To find the work done by the gas when it goes from state A to state B, we can look at the definition of work done on or by a gas in a thermodynamic process. For a quasi-static process, the work done $$ W $$ is given by the integral of the pressure $$ P $$ with respect to the volume $$ V $$:

$$ W = \int_{V_1}^{V_2} P dV $$

Given the relationship $$ PV^{\frac{3}{2}} = K $$, we can solve for $$ P $$:

$$ P = \frac{K}{V^{\frac{3}{2}}} $$

Now, substitute $$ P $$ into the work integral and evaluate it:

$$ W = \int_{V_1}^{V_2} \frac{K}{V^{\frac{3}{2}}} dV = K \int_{V_1}^{V_2} V^{-\frac{3}{2}} dV $$

To integrate this, we'll use the power rule for integration.
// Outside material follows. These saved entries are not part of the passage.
Calculated properties

[HSE06] Ge2Si (space group #8): calculated largest Eg near the Fermi energy = 0.807 eV, calculated energy separation between the highest filled and lowest empty states = 0.807 eV
[SevenNet-0 (machine-learned potential)] MgHfZn2 (space group #225), cadmium substitutional on magnesium, 1 in 8: substitution energy = 0.3 eV
[MACE-MPA-0 (machine-learned potential)] Ba4Se3Te (space group Pmmm): bulk modulus B0 = 36 GPa
[LDA] IrIn3 (space group #63): density of electronic states g(E) within roughly 0.4 eV on either side of the Fermi level = 0.395 states/eV per atom
[PBEsol] Sr4Mg3 (space group #139), (110) surface, 8.6 Å film: surface energy = 0.5 J/m2
[PET-OMat-S (machine-learned potential)] Fe2Co (space group #187), (11-20) surface, 3.6 Å film: surface energy = 2.4 J/m2
[HSE06] CaIrO3-type MgSiO3: calculated VBM–CBM gap = 7.1 eV [measured: MgSiO3 (enstatite, Pbca): band gap 8.8 eV (300 K, normal-incidence specular reflectance)]
[r2SCAN] CsRbMg2Bi2 (space group P4mm), Li substituting for Mg, 1 in 8: lattice constant a = 4.996 Å, c = 9.014 Å, average distance from the dopant site to its 4 nearest neighbors = 3.022 Å, ΔV/V (per-atom volumes) = -0.153 %
[PBEsol] MgCrO4 (space group #12), neutral magnesium vacancy (site 2 of 2), 24-atom cell (remark: doubtful): calculated largest Eg near the Fermi energy = 1.903 eV
[PBEsol] ordered W0.5Mo1.5CuAl5 (space group #65), neutral copper on the molybdenum site (next to 12 Al), 32-atom cell, from the pure elements: formation energy E_f = 1.4 eV
[r2SCAN] TaNbNi (space group #70), (010) surface, 8.4 Å film: electron work function = 4.3 eV
[PBEsol] K3B6O10Cl (space group R3m), neutral B vacancy (3-fold site), 60-atom cell: net μ_spin per cell = 1 μ_B, maximum site-projected spin moment = 0.532 μ_B
[HSE06] AuTlBr4 (space group C2/m), sheet, 4 layers: calculated VBM–CBM gap = 1.5 eV
[PBEsol] TiAg2Al, (110)-oriented slab, about 8 Å thick, with W for the outermost Ti: average nearest-neighbour interatomic distance = 2.656 Å, height difference Δz between the highest and lowest atoms = 6.684 Å, substituent–host NN distance in the slab = 2.662 Å
[PBEsol] PdAu5In2 (space group Pbam): density of electronic states g(E) within roughly 0.4 eV on either side of the Fermi level = 0.374 states/eV per atom
[r2SCAN] CoVO4 (space group Cmcm), (100) surface, 8.1 Å film (remark: doubtful): maximum site-projected spin moment = 0.584 μ_B
[HISS] KScS2 (space group #166), (11-20) surface, 7.6 Å film: ionization potential (IP) = 5.7 eV
[HSE06] Sr2AuAl (space group #160), (11-20) surface, 9.0 Å film: density of electronic states g(E) within roughly 0.2 eV on either side of the Fermi level = 0.726 states/eV per atom
[PET-OMat-S (machine-learned potential)] La3NPBi (space group #11) (remark: without LO-TO splitting): highest-frequency Γ mode without LO–TO splitting = 514 cm-1
[PET-OMat-S (machine-learned potential)] NiCu5Al2 (space group #123), neutral aluminum vacancy (next to 8 Cu and 4 Ni), 32-atom cell, from the pure elements: formation energy E_f = 2.6 eV
[HSE06] Ga3NAsSb (space group Imm2), (010) surface, 9.8 Å film: density of electronic states g(E) within roughly 0.2 eV on either side of the Fermi level = 0.120 states/eV per atom
[r2SCAN] ordered InP0.4As0.2Sb0.4 (space group #44), (100) surface, 4.4 Å film: ionization potential (IP) = 5.3 eV
[r²SCAN+D3(BJ)] InGa4Al2As7 (space group #160), neutral aluminum on the arsenic site (site 5 of 7), 42-atom cell, from the pure elements (remark: doubtful: it includes the strain energy of another functional's geometry): formation energy E_f = 2.8 eV
[PBEsol] Ca4Ag3Ge (space group R-3m), Si substituting for Ge, 1 in 4: density of electronic states g(E) within roughly 0.4 eV on either side of the Fermi level = 0.436 states/eV per atom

The integral of $$ V^{-\frac{3}{2}} $$ is $$ -2V^{-\frac{1}{2}} $$, so the work done is:

$$ W = K \left[-2V^{-\frac{1}{2}}\right]_{V_1}^{V_2} = K \left(-2V_2^{-\frac{1}{2}} + 2V_1^{-\frac{1}{2}} \right) $$

We can rewrite $$ V^{-\frac{1}{2}} $$ as $$ \frac{1}{\sqrt{V}} $$:

$$ W = K \left(-2\frac{1}{\sqrt{V_2}} + 2\frac{1}{\sqrt{V_1}} \right) $$

Since $$ P_2V_2^{\frac{3}{2}} = K $$ and $$ P_1V_1^{\frac{3}{2}} = K $$, we can express $$ K $$ in terms of $$ P_1 $$ and $$ V_1 $$ (or $$ P_2 $$ and $$ V_2 $$, but we’ll use $$ P_1 $$ and $$ V_1 $$ for now):

$$ W = P_1V_1^{\frac{3}{2}} \left(-2\frac{1}{\sqrt{V_2}} + 2\frac{1}{\sqrt{V_1}} \right) $$

$$ W = -2P_1V_1\sqrt{V_1}\frac{1}{\sqrt{V_2}} + 2P_1V_1\sqrt{V_1}\frac{1}{\sqrt{V_1}} $$

$$ W = -2P_1V_1\frac{\sqrt{V_1}}{\sqrt{V_2}} + 2P_1V_1 $$

Since $$ \frac{\sqrt{V_1}}{\sqrt{V_2}} = \sqrt{\frac{V_1}{V_2}} $$, and recalling $$ P_2V_2^{\frac{3}{2}} = K $$ once more:

$$ W = -2P_1V_1\sqrt{\frac{V_1}{V_2}} + 2P_1V_1 $$

$$ W = -2 \frac{P_1V_1^{\frac{3}{2}}}{\sqrt{V_2}} + 2P_1V_1 $$

Putting $$ P_1V_1^{\frac{3}{2}} $$ back as $$ K $$:

$$ W = -2\frac{K}{\sqrt{V_2}} + 2P_1V_1 $$

$$ W = -2P_2V_2 \sqrt{V_2}\frac{1}{\sqrt{V_2}} + 2P_1V_1 $$

$$ W = -2P_2V_2 + 2P_1V_1 $$

So the work done is:

$$ W = 2P_1V_1 - 2P_2V_2 $$

Therefore, the correct answer matching the given options is:

Option D: $$ 2\left(\mathrm{P}_1 \mathrm{~V}_1-\mathrm{P}_2 \mathrm{~V}_2\right) $$

Shortcut :

For $\mathrm{PV}^{\mathrm{x}}=$ constant

If work done by gas is asked then

$$ \begin{aligned} \mathrm{W} & =\frac{\mathrm{nR} \Delta \mathrm{T}}{1-\mathrm{x}} \\\\ & \text { Here } \mathrm{x}=\frac{3}{2} \\\\ \therefore \mathrm{W} & =\frac{\mathrm{P}_2 \mathrm{~V}_2-\mathrm{P}_1 \mathrm{~V}_1}{-\frac{1}{2}} \\\\ = & 2\left(\mathrm{P}_1 \mathrm{~V}_1-\mathrm{P}_2 \mathrm{~V}_2\right) \end{aligned} $$